The first index+log system that I read about was Berkeley DB Java Edition. The design paper is worth reading. Since then there have been a few more implementations and papers that I describe here. This list is probably incomplete: Bitcask, ForestDB, WiscKey, HashKV, TitanDB and RocksDB BlobDB.

At this point the systems that are getting into production, TitanDB and BadgerDB, use an LSM for the index. I wonder if an index structure that supports update-in-place would be better especially when the index must be cached because I expect the CPU read-amp for an LSM to be about 2X larger than for a b-tree and a b-tree supports update-in-place which makes it easier to relocate values during GC.

While I like index+log systems I think that papers and marketing tend to overstate LSM write-amp. For production RocksDB I usually see write-amp between 10 and 20. I expect that index+log could achieve something closer to 5. This paper from CMU explains one reason why per-level write-amp in an LSM is less than the per-level fanout (less than 10). Write skew is another reason.

The systems

Bitcask was part of the Riak effort.

The index is an in-memory hash table. The index isn't durable and the entire log has to be scanned to rebuild it on startup -- whether or not this was after a crash or a clean shutdown. The slow startup is a problem.
The value log is circular and GC copies live values from the tail to the head of the log. Liveness is determined by an index search.

ForestDB was a finalist in the SIGMOD 2011 student programming contest. Eventually the project and creator moved to Couchbase. It is worth reading about here and on the github page. I published blog posts that compare ForestDB and RocksDB: 1, 2, 3 and 4. Google finds more interesting things to read.

▶ _PROMPT A_:
Decide whether each of the following statements agrees with the text on index+log systems. Reply yes or no for each, and quote the exact words of the text that decide the matter. (i) Bitcask can restart without scanning its whole log, provided that it was shut down cleanly. (ii) The author usually observes write-amp between 10 and 20 for production RocksDB. (iii) TitanDB and BadgerDB use a b-tree for the index.
▶ _PROMPT B_:
According to the text on index+log systems, in which contest was ForestDB a finalist?

▶ _INPUT DATA_:
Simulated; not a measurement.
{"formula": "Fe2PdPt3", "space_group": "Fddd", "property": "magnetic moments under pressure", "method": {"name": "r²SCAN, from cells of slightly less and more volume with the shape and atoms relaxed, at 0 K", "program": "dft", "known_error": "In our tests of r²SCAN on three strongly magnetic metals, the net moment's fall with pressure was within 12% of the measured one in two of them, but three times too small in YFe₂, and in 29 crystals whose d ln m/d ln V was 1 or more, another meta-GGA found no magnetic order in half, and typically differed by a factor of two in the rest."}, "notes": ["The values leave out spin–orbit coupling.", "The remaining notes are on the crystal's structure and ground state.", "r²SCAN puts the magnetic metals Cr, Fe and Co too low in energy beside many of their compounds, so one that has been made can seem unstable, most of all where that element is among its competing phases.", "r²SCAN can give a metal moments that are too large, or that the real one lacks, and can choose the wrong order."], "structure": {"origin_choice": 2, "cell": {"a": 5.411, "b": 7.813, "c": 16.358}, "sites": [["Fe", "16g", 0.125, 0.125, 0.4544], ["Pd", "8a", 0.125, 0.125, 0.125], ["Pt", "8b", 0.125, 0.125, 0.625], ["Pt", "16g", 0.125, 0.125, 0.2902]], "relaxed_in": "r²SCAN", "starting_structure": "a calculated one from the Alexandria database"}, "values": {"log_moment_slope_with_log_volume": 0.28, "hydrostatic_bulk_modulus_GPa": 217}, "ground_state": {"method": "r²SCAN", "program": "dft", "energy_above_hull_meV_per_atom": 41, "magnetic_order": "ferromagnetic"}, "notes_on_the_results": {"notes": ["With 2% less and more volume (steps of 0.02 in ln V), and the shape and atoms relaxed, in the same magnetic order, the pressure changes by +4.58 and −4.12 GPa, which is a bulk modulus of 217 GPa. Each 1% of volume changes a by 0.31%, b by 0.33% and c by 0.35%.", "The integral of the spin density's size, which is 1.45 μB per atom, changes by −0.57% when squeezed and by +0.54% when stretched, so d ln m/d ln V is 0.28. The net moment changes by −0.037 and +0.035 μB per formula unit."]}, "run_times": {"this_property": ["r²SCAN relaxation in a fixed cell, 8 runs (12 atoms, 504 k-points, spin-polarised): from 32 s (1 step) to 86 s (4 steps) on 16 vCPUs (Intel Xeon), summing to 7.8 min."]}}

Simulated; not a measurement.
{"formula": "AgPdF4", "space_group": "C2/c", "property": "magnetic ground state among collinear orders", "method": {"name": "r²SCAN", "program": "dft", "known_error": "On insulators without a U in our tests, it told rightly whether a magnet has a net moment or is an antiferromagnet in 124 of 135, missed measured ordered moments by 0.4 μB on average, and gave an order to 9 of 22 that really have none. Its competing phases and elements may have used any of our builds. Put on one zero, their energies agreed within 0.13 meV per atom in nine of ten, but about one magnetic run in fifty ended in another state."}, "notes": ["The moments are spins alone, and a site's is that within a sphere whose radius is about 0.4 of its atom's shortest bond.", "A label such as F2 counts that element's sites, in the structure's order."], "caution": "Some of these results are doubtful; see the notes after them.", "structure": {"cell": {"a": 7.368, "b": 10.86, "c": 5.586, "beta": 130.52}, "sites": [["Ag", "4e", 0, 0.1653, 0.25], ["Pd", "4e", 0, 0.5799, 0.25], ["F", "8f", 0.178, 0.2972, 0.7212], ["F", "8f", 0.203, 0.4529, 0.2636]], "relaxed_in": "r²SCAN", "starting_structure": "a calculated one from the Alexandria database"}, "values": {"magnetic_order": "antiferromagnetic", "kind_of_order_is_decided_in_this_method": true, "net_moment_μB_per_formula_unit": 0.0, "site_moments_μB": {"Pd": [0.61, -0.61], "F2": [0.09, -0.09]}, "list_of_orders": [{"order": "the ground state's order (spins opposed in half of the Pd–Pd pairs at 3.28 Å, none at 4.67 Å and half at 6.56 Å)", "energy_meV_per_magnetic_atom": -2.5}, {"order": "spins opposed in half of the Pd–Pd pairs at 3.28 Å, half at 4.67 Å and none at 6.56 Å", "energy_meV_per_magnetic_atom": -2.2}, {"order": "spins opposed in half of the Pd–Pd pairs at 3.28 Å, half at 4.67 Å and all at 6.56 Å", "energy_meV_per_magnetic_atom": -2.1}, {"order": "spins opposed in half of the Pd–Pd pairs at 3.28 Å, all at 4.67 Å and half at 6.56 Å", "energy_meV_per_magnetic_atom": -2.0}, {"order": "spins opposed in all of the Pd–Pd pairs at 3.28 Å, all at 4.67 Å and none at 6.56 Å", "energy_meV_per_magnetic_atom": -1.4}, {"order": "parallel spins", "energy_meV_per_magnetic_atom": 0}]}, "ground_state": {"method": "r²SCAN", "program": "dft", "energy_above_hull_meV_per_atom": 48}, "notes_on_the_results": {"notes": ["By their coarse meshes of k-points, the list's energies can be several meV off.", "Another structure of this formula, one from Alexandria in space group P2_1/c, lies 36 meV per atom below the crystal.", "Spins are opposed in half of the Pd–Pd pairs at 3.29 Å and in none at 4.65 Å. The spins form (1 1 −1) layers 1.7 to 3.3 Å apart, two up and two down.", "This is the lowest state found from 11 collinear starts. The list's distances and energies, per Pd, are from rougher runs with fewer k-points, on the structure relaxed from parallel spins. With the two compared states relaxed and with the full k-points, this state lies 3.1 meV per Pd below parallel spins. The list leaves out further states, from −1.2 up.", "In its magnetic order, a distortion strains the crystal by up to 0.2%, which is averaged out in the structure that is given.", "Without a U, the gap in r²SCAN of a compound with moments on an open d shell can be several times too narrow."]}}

▶ _WRITTEN RESPONSE A_:
(i) No: "the entire log has to be scanned to rebuild it on startup -- whether or not this was after a crash or a clean shutdown". (ii) Yes: "For production RocksDB I usually see write-amp between 10 and 20." (iii) No: "TitanDB and BadgerDB, use an LSM for the index".

▶ _WRITTEN RESPONSE B_:
The SIGMOD 2011 student programming contest.